Traumatic bathroom encounter on Caltrain! →[More:]So both BART and Caltrain are late today, I already had to pee really badly by the time the Caltrain finally arrived, and it's one of those ultra-slow stop-at-every-station trains. So no way I could possibly hold it.
Keep in mind this is one of the old, clunky trains, so there's only one car with a bathroom. I found it eventually, stepped inside the little metal closet, and tried to shut the door. It wouldn't shut, so I kept trying to wiggle it open and closed until something gave and it finally shut. Great, now my hands were probably covered in ten different flu strains, and I didn't bring my hand sanitizer.
Then I opened the toilet lid, and BAM. THE. WORST. SMELL. EVER. Like the worst porta potty you've ever been in, left to ferment in an air-tight container for several weeks. This toilet clearly contained a supernatural wormhole to Satan's sewer.
So I pulled my shirt up over my mouth and nose and tried to breathe as little as possible. When I was done, I rinsed of my hands in the grimy sink (there was no soap, of course), then attempted to use a paper towel to open the door. Of course. It was stuck again. Clearly two hands and nearly all ten fingers were going to be required, and no paper towel was going to withstand the force of maneuvering that blasted door open.

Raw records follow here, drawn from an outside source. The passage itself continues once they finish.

amorphous Al42.4O45.5N12.1; ML-r²SCAN+rVV10 (remark: a learned potential made the glass); ΔE_form -2.78 eV atom⁻¹
amorphous magnesium-silicon-selenium (26 at.% Mg, 7 at.% Si and 67 at.% Se); ML-r²SCAN+rVV10 (remark: a learned potential made the glass); ΔE_form -0.72 eV atom⁻¹
amorphous niobium-arsenic-selenium (19 at.% Nb, 19 at.% As and 62 at.% Se); ML-r²SCAN+rVV10 (remark: a learned potential made the glass); ΔE_form -0.38 eV atom⁻¹
amorphous Al13.7Si13Y11.4O58.1N3.7; ML-r²SCAN+rVV10 (remark: a learned potential made the glass); ΔE_form -3.21 eV atom⁻¹
amorphous tungsten-boron-hydrogen (12 at.% W, 64 at.% B and 24 at.% H, ρ = 2.428 g/cm³); ML-r²SCAN+rVV10 (remark: a learned potential made the glass); ΔE_form 0.18 eV atom⁻¹
amorphous aluminum-tellurium-selenium (6 at.% Al, 15 at.% Te and 79 at.% Se); ML-r²SCAN+rVV10 (remark: a learned potential made the glass); ΔE_form -0.01 eV atom⁻¹
amorphous Hf42La35Ta15Ba8 oxide; ML-r²SCAN+rVV10 (remark: a learned potential made the glass); ΔE_form -3.64 eV atom⁻¹
amorphous Ca57Si43 oxide; ML-r²SCAN+rVV10 (remark: a learned potential made the glass); ΔE_form -3.24 eV atom⁻¹
amorphous cobalt-molybdenum-boron (46 at.% Co, 6 at.% Mo and 48 at.% B); ML-r²SCAN (remark: a learned potential made the glass); ΔE_form -0.04 eV atom⁻¹
amorphous cobalt-iron-zirconium-boron (60 at.% Co, 22 at.% Fe, 8 at.% Zr and 10 at.% B); ML-r²SCAN (remark: a learned potential made the glass); ΔE_form 0.00 eV atom⁻¹
amorphous B36.2Te3.1O60.6; ML-r²SCAN+rVV10 (remark: a learned potential made the glass); ΔE_form -2.42 eV atom⁻¹
amorphous Al32B4.8Y3.2O60; ML-r²SCAN+rVV10 (remark: a learned potential made the glass); ΔE_form -3.20 eV atom⁻¹
amorphous Si32.7Al4.9O41.8N20.6; ML-r²SCAN+rVV10 (remark: a learned potential made the glass); ΔE_form -2.26 eV atom⁻¹
HfO2/ZrO2-doped GeO2 glass (8 mol% HfO2 and 6 mol% ZrO2); ML-r²SCAN+rVV10 (remark: a learned potential made the glass); ΔE_form -1.96 eV atom⁻¹
amorphous Mg44Al33P23 oxide; ML-r²SCAN+rVV10 (remark: a learned potential made the glass); ΔE_form -2.97 eV atom⁻¹
amorphous Sn20.1Ge9.2Ga4.8O65.9; ML-r²SCAN+rVV10 (remark: a learned potential made the glass); ΔE_form -1.74 eV atom⁻¹
amorphous iron-tantalum-boron (64 at.% Fe, 24 at.% Ta and 12 at.% B); ML-r²SCAN (remark: a learned potential made the glass); ΔE_form 0.08 eV atom⁻¹
amorphous Nb16Zr14.7O69.3; ML-r²SCAN+rVV10 (remark: a learned potential made the glass); ΔE_form -3.22 eV atom⁻¹
amorphous B18.3Si12.8Al11.5O32.2N25.3; ML-r²SCAN+rVV10 (remark: a learned potential made the glass); ΔE_form -1.98 eV atom⁻¹
amorphous Si27.7Al7Y2.2O51.1N12; ML-r²SCAN+rVV10 (remark: a learned potential made the glass); ΔE_form -2.64 eV atom⁻¹
amorphous Hf12.2W11.6La6.7O69.4; ML-r²SCAN+rVV10 (remark: a learned potential made the glass); ΔE_form -3.09 eV atom⁻¹
amorphous nickel-carbon-nitrogen-hydrogen (15 at.% Ni, 64 at.% C, 13 at.% N and 8 at.% H, ρ = 3.173 g/cm³); ML-r²SCAN+rVV10 (remark: a learned potential made the glass); ΔE_form 0.40 eV atom⁻¹
amorphous yttrium-silicon-hydrogen (19 at.% Y, 57 at.% Si and 24 at.% H, ρ = 2.152 g/cm³); ML-r²SCAN+rVV10 (remark: a learned potential made the glass); ΔE_form -0.21 eV atom⁻¹
amorphous Sn59Hf24In17 oxide; ML-r²SCAN+rVV10 (remark: a learned potential made the glass); ΔE_form -2.23 eV atom⁻¹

So here I sit on the slow-ass train, typing to you, with filthy hands and probably emanating that diabolical odor, hoping against all odds that I don't have to blow my nose until I get I chance to wash up. If the smell reaches you through this post, please accept my apologies. And it might be a good idea to wash your hands. No telling what germs might have jumped from my fingers to the text on this page.